Johannesburg - South Africa's economy is not growing fast enough to create jobs, but growth is unlikely to be stimulated by adjusting the macroeconomic policy, the Treasury's director general Lungisa Fuzile said on Tuesday.

South Africa's unemployment currently hovers close to 27% of the labour force, while data on Monday showed employment in the formal sector fell by 0.2% to 9.273 million people in the first quarter of the year.

"It is unlikely that growth or the stimulation of the economy will come from tinkering or manipulation of macroeconomic policy variables such as adjusting your fiscal policy, in other words reducing taxes or increasing expenditure," Fuzile told a business conference organised by the Gordon Institute of Business Science in Johannesburg.

Finance Minister Pravin Gordhan unveiled his budget in February, which included a package of spending cuts, civil service job freezes and moderate tax hikes on property sales, fuel, alcohol and capital gains as South Africa strives to boost growth and avoid credit rating downgrades.

########

According to the article on South Africa's economy, by what percentage did employment in the formal sector fall in the first quarter of the year?

→ Data:
########

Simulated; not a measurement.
{"formula": "CeEu2Si4", "space_group": "Immm", "property": "Bader charges", "method": {"name": "r²SCAN, with Bader's analysis of the density", "program": "our DFT code", "known_error": "In our tests on over 100 crystals, our DFT code's and VASP's mean charges of an element differed by 0.01 e in the median, and by about 0.3 e at most, in perchlorates, where our DFT code's match a calculation with all the electrons."}, "notes": ["Sites are numbered by element in the order of the structure's list, and are given only where an element's atoms differ by 0.05 e or more.", "A Bader charge is not an oxidation state: in a salt it's usually smaller, and in an alloy it also counts how the atoms share the space.", "Our own script averages the atoms' charges, and gives any maximum of the density on a bond between two like atoms of a non-metal or metalloid to those atoms.", "Electrons between the atoms, as in an electride, count as an atom's unless the density has a maximum there.", "The remaining notes are on the crystal's structure and ground state.", "r²SCAN leaves the 4f electron of trivalent Ce at the Fermi level, which can make an insulator a metal. A partly filled 4f shell has several states in r²SCAN, and a calculation can end in one that is up to 0.1 eV per atom above the lowest. r²SCAN puts Eu's filled 4f levels too high, which narrows the gap of a compound of divalent Eu or closes it, and its volume can be 5% too small.", "r²SCAN can give a metal moments that are too large, or that the real one lacks, and can choose the wrong order."], "values": {"mean_charges_e": {"Ce": 1.37, "Eu": 1.13, "Si": -0.91}, "charges_of_unlike_sites_e": {"Si1": -0.83, "Si2": -0.98}, "mean_basin_volumes_Å3": {"Ce": 21.9, "Eu": 21.6, "Si": 23.3}}, "structure": {"cell": {"a": 3.928, "b": 4.44, "c": 18.189}, "sites": [["Ce", "2a", 0, 0, 0], ["Eu", "4j", 0.5, 0, 0.185], ["Si", "4i", 0, 0, 0.4355], ["Si", "4j", 0.5, 0, 0.3617]], "relaxed_in": "r²SCAN", "starting_structure": "a guess, made by putting other elements into another crystal's structure, and relaxing or resizing it with learned potentials"}, "ground_state": {"method": "r²SCAN", "program": "our DFT code", "energy_above_hull_meV_per_atom": 0, "magnetic_order": "ferrimagnetic"}, "run_times": {"this_property": ["Our DFT code, r²SCAN single point with Bader charges (7 atoms, 640 k-points, spin-polarised): 40 s on 16 vCPUs (AMD EPYC)."]}}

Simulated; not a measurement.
{"formula": "MnNiRh2", "space_group": "I-4m2", "property": "electric field gradients and quadrupole couplings", "method": {"name": "r²SCAN", "program": "our DFT code", "known_error": "In our tests on 74 crystals, none a known magnet or with a U, 83 quadrupole couplings lay typically 10% from the measured ones, but small ones can be far off, and in four salts with nearly degenerate d orbitals Fe's Mössbauer splittings were mostly 1.6 to 3 times too large."}, "notes": ["The gradients are for atoms at rest. Vzz is the tensor's principal value of largest size. A coupling is the size of eQVzz/h, for the isotope's tabulated quadrupole moment Q (Stone, IAEA, INDC(NDS)-0833, 2021). A site's number counts its element's sites in the structure's order.", "The gradient at Ni is less sure than the known error says. In our repeats of gradients over 0.3 × 10²¹ V/m² that passed our other checks, our DFT code's and VASP's sizes differed by over a quarter at 17 of 48 sites of Ni and 12 of 44 of Ir, against 4% of all others.", "The gradients are those of the magnetic state, whose order, uneven filling of the orbitals or slight distortion can give a site a gradient or an asymmetry that the structure's symmetry forbids. Where it makes a site's atoms differ, the largest is given. An NQR line leaves out the hyperfine field of that order, which would split it.", "The remaining notes are on the crystal's structure and ground state.", "r²SCAN can give a metal moments that are too large, or that the real one lacks, and can choose the wrong order."], "caution": "Some of these results are doubtful; see the notes after them.", "structure": {"cell": {"a": 3.685, "c": 7.635}, "sites": [["Mn", "2a", 0, 0, 0], ["Ni", "2c", 0, 0.5, 0.25], ["Rh", "2b", 0, 0, 0.5], ["Rh", "2d", 0, 0.5, 0.75]], "relaxed_in": "r²SCAN", "starting_structure": "a calculated one from the Alexandria database"}, "values": {"sites": {"Mn": {"Vzz_1e21_V_per_m2": 0.41, "asymmetry": 0.0, "Vzz_axis": "along c", "isotope": "55Mn", "quadrupole_coupling_size_MHz": 3.29, "highest_NQR_line_MHz": 0.987}, "Ni": {"Vzz_1e21_V_per_m2": 0.42, "asymmetry": 0.0, "isotope": "61Ni", "quadrupole_coupling_size_MHz": 1.66, "highest_NQR_line_MHz": 0.828}, "Rh1": {"Vzz_1e21_V_per_m2": -2.37, "asymmetry": 0.0}, "Rh2": {"Vzz_1e21_V_per_m2": 0.72, "asymmetry": 0.0}}}, "ground_state": {"method": "r²SCAN", "program": "our DFT code", "energy_above_hull_meV_per_atom": 46, "magnetic_order": "antiferromagnetic"}, "notes_on_the_results": {"notes": ["By Löwdin's projections, Mn's d orbitals hold 5.54 electrons, and dxy + dx²−y² − (dxz + dyz)/2 − dz² is −0.03, with z along the axis of Vzz. These counts move charge from anions to cations, so they compare only between sites with like neighbours, and to about 0.03 electron. A positive imbalance makes Vzz more positive, but uneven p orbitals, which aren't counted, often outweigh it.", "At Ni, Rh1 and Rh2, a coarser mesh of k-points may change the gradient by up to a quarter, or by 0.04 × 10²¹ V/m² where it is small."]}, "run_times": {"this_property": ["Our DFT code, r²SCAN single point with electric field gradients, 2 runs (8 atoms, spin-polarised): 69 s (1,728 k-points) and 2.2 min (3,872 k-points) on 16 vCPUs (Intel Xeon).", "Our DFT code, r²SCAN single point (8 atoms, 968 k-points, spin-polarised): 7.2 min on 4 vCPUs (Intel Xeon).", "Together these used 83 vCPU-minutes."]}}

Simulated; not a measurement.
{"formula": "VO2", "space_group": "Pmma", "property": "core-level binding energy in X-ray photoemission", "of": {"line": "O 1s"}, "method": {"name": "HSE06 without the valence electrons' spin–orbit coupling, with a core electron taken out of one atom in a supercell of 96 atoms, and the valence electrons relaxed (ΔSCF)", "program": "dft", "known_error": "In our tests without moments, this calculation in HSE06 missed 25 measured lines of B to Ti by 0.45 eV on average, mostly on the low side."}, "notes": ["The spins were started in the crystal's ferromagnetic order, but without its U.", "Counted from the valence band's top, an energy tells as much of that top as of the atom's charge, and a spectrum that is counted from the Fermi level would lie higher.", "The sites of O are numbered as the structure lists them, and a value without a site is the mean over its atoms.", "The energies are the calculation's own, with no measured line to set their scale. In the supercell, the DFT code's search for a lower state of the electrons was off. Satellites, vibrations and surfaces are left out.", "The remaining notes are on the crystal's structure and ground state.", "r²SCAN+U can choose the wrong magnetic order, or give one to a crystal that really has none.", "A U can give moments to a compound with one d electron that really has none, as it does the metal SrVO₃, and VO₂, whose ions really pair."], "structure": {"cell": {"a": 6.251, "b": 2.984, "c": 6.343}, "sites": [["V", "2e", 0.25, 0, 0.2241], ["V", "2f", 0.25, 0.5, 0.7272], ["O", "2e", 0.25, 0, 0.542], ["O", "2e", 0.25, 0, 0.9459], ["O", "4j", 0.0479, 0.5, 0.2467]], "relaxed_in": "r²SCAN+U (U = 1 eV on V)", "starting_structure": "a calculated one from the Materials Project"}, "values": {"binding_energy_from_the_valence_band_top_eV": 527.17, "binding_energy_from_the_valence_band_top_by_site_eV": {"O1": 527.03, "O2": 527.22, "O3": 527.21}, "counted_from": "the valence band's top"}, "ground_state": {"method": "r²SCAN+U", "program": "dft", "energy_above_hull_meV_per_atom": 8, "magnetic_order": "ferromagnetic"}, "notes_on_the_results": {"notes": ["The hole leaves the supercell charged. The DFT code adds 0.19 eV for its periodic images, with the electrons' permittivity of 9.9 to 11.5 that it gives in PBEsol+U.", "The remaining notes are on the crystal's structure and ground state.", "The crystal's relaxation began in space group P4_2/mnm with 6 atoms in the primitive cell, and didn't keep that symmetry.", "The crystal lies 8 meV per atom above another structure of this formula, one from our own calculations in space group P2_1/c."]}, "run_times": {"this_property": ["HSE06 single point (24 atoms, 32 k-points, spin-polarised): 3.8 min on 16 vCPUs (AMD EPYC).", "PBEsol+U DFPT permittivity and Born charges with their ground state (24 atoms, 128 k-points, 512-point k-mesh for the field's response in a reduced basis, spin-polarised): 7.0 min on 16 vCPUs (AMD EPYC).", "pydefect, image-charge correction: 2 s on 4 vCPUs (AMD EPYC).", "HSE06 ΔSCF core-level binding energy from a ground state and a core-hole run, 3 runs (96 atoms, 8 k-points, spin-polarised): 2.0 to 2.4 h each on 32 vCPUs (AMD EPYC), summing to 6.6 h.", "r²SCAN+U single point (24 atoms, 32 k-points, spin-polarised): 28 s on 4 vCPUs (AMD EPYC).", "r²SCAN+U single point (24 atoms, 128 k-points, spin-polarised): 12 s on 16 vCPUs (AMD EPYC).", "r²SCAN single point (24 atoms, 32 k-points, spin-polarised): 37 s on 4 vCPUs (AMD EPYC).", "r²SCAN ΔSCF core-level binding energy from a ground state and a core-hole run, 3 runs (96 atoms, 32 k-points, spin-polarised): 8.7 to 10 min each on 16 vCPUs (AMD EPYC), summing to 29 min.", "Together these used 221 vCPU-hours."]}}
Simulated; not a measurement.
{"formula": "K2NaLuF6", "space_group": "Fm-3m", "property": "spin–orbit splittings at the band edges", "method": {"name": "r²SCAN with spin–orbit coupling", "program": "dft", "known_error": "In our tests on 11 semiconductors with no atom heavier than tellurium, r²SCAN's split-off energies were typically 5% under the measured ones (in Carrier and Wei, arXiv:cond-mat/0403409), while its gaps are usually too narrow, and its spin splittings have had only one test against measurement (Sakano et al., arXiv:1205.3005)."}, "notes": ["The bands, and so the gap, were made self-consistent with spin–orbit coupling, with no atom moved.", "The crystal has an inversion, which with time reversal keeps every level twofold, so no band's spins are split.", "r²SCAN puts lutetium's filled 4f level too high, so it may form the valence top here or mix into it, where a real crystal's doesn't.", "The remaining notes are on the crystal's structure and ground state.", "r²SCAN puts Lu's filled 4f levels above fluorine's 2p band, so a fluoride's gap can be too narrow in r²SCAN. In our tests two Lu fluorides' gaps lay 1.2 to 1.3 eV under those with Y in place of Lu, against 0.2 to 0.3 in HSE06.", "The gap of a halide in r²SCAN is typically 25 to 35% too narrow, by our tests."], "caution": "Some of these results are doubtful; see the notes after them.", "structure": {"cell": {"a": 8.648}, "sites": [["K", "8c", 0.25, 0.25, 0.25], ["Na", "4a", 0, 0, 0], ["Lu", "4b", 0.5, 0.5, 0.5], ["F", "24e", 0.2557, 0, 0]], "relaxed_in": "r²SCAN", "starting_structure": "a calculated one from the Open Quantum Materials Database"}, "values": {"r²SCAN_gap_without_the_coupling_eV": 6.13, "r²SCAN_gap_with_the_coupling_eV": 5.48, "valence_top_at": "Γ", "conduction_bottom_at": "Γ", "valence_spin_splitting_meV": 0, "valence_spin_splitting_coefficient_α_eV_Å": 0, "conduction_spin_splitting_meV": 0, "conduction_spin_splitting_coefficient_α_eV_Å": 0}, "ground_state": {"method": "r²SCAN", "program": "dft", "energy_above_hull_meV_per_atom": 30, "magnetic_order": "none"}, "notes_on_the_results": {"notes": ["Without the coupling, the valence edge at Γ is a threefold level. With it, the second pair of levels there lies 110 meV lower than the first, and the third 110 meV lower. The closest fit to one threefold level has a split-off energy of 110 meV, with the reverse of the coupling's sign in p orbitals. That doesn't count as a value, since without the coupling another level lies only 290 meV beyond it, and may be among those pairs.", "Without the coupling, the conduction edge isn't a threefold level that lies clear of the other bands, so it gets no split-off energy.", "The remaining notes are on the crystal's structure and ground state.", "Another structure of this formula, one built by analogy with a form of K₂NaInF₆, in space group P2_1/c, lies 18 meV per atom below the crystal."]}, "run_times": {"this_property": ["r²SCAN+SOC single point with band energies (10 atoms, 4×4×4 k-mesh, with a search for the band edges over many further k-points): 4 s on 16 vCPUs (AMD EPYC)."]}}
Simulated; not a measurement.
{"formula": "La4FeSb2Se10", "space_group": "Pbcm", "property": "a calculation that gave no result", "of": "relaxed structure and ground state", "method": {"name": "vdW-DF2", "program": "VASP 6.6.1", "in_general": "The crystal is relaxed with density functional theory in VASP, a plane-wave PAW code, using vdW-DF2, a nonlocal van der Waals functional, with spin. DFT starts from a learned potential's guess (PET-MAD or PET-OMat) where that lies near the starting structure, and from the starting structure too where the guess goes far. A few collinear magnetic orders are tried wherever a moment survives, and the relaxation keeps the starting symmetry unless such an order lowers it. All this is at 0 K, for perfectly ordered crystals, without zero-point energy, spin–orbit coupling or a Hubbard U. VASP gives the energies, forces and stresses, and our own optimiser moves the atoms and the cell, with the stress corrected for the finite cutoff."}, "notes": ["Its times may leave out other runs that it had begun."], "structure": {"relaxed_in": null, "starting_structure": "a measured one from the Crystallography Open Database", "before_relaxation": {"space_group": "Pbcm", "cell": {"a": 15.596, "b": 7.869, "c": 13.96}, "sites": [["La", "4c", 0.1208, 0.25, 0], ["La", "4c", 0.6236, 0.25, 0], ["La", "4d", 0.188, 0.6262, 0.25], ["La", "4d", 0.4354, 0.371, 0.25], ["Fe", "4c", 0.3764, 0.25, 0], ["Sb", "4d", 0.034, 0.9507, 0.25], ["Sb", "4d", 0.2842, 0.0493, 0.25], ["Se", "4d", 0.1292, 0.2439, 0.25], ["Se", "4d", 0.3706, 0.7579, 0.25], ["Se", "8e", 0.0444, 0.5813, 0.1029], ["Se", "8e", 0.207, 0.5836, 0.6026], ["Se", "8e", 0.2885, 0.0756, 0.6027], ["Se", "8e", 0.4652, 0.0824, 0.1061]]}}, "notes_on_the_results": {"notes": ["It was stopped before it finished."]}, "run_times": {"this_calculation": ["The learned potential PET-OMat, first guess at the structure, which DFT may not use (68 atoms): 9 s on 4 vCPUs (AMD EPYC).", "VASP, vdW-DF2 single point (68 atoms, 4 k-points, spin-polarised, light settings): 5.0 h on 32 vCPUs (AMD EPYC).", "The learned potential PET-OMat, finite-difference Hessian to precondition DFT's relaxation (68 atoms): 18 s on 4 vCPUs (AMD EPYC).", "VASP, vdW-DF2 relaxation, unfinished (68 atoms, 12 k-points, spin-polarised): 5.0 h on 32 vCPUs (AMD EPYC).", "Together these used 321 vCPU-hours."]}}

########

→ Result:
0.2%